Peter’s parents care about Peter’s feelings but they don’t see any other alternative after they invite Grandpa Jack to live with them. His dad talks to him about his move to the third floor. Dad says he will glue the arms to the rocking chair in Peter’s room so they don’t pop out, but he doesn’t find the time. His parents understand Peter’s concern and try to make his stay on the third floor a good one. They also care about Grandpa Jack.

At first, Grandpa Jack’s countenance seems lifeless, which makes Peter’s parents sad. Grandpa Jack hugs and kisses his grandchildren, and he sincerely loves them. He tells Peter that he is nice company and takes him for candy when he buys cigars. Grandpa Jack talks with Peter immediately after the alarm-clock prank and after the missing-slippers incident. He treats Peter well and doesn’t hold a grudge. He does get back at Peter by stealing the pieces to the Monopoly game and almost making him late for school. Throughout, he shows Peter he loves him.


Grandpa says the word by with God’s name when he speaks to Peter in the middle of the night. Billy and Steve use profanity when the Monopoly game is without pieces, but no actual words are given. Instead, Peter, who is writing this story, uses pretend words, such as furrzy. Peter says a couple of profane words when he is trying to find his clothing, but none of them are recorded in the book. Grandpa says h--- when he describes war.
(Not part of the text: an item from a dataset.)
When Sb adatom on free-standing monolayer 2H-WS2 is calculated with r²SCAN+rVV10 (remark: not checked against measurements), the binding energy of the free neutral atom to the sheet (positive if bound) is 0.23 eV.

There is some name-calling and a few euphemisms. Peter calls Jenny a birdbrain, and twice calls the game she wants to play stupid. Billy calls Peter stupid. Steve uses the word darn when speaking to his friends, and Grandpa uses it when speaking to Peter. Peter writes “for heaven’s sake.” Peter calls Jenny a dummy.

Peter’s grandfather slaps him and tells him that war hurts people. Later, Grandpa regrets slapping him and realizes he’s lost his sense of humor.



Discussion Topics

Get free discussion questions for this book and others, at FocusOnTheFamily.com/discuss-books.

Additional Comments/Notes

Gambling – Jenny asks Peter to play casino.

Pop culture mentions – Darth Vader, Jaws and the names of famous sports players.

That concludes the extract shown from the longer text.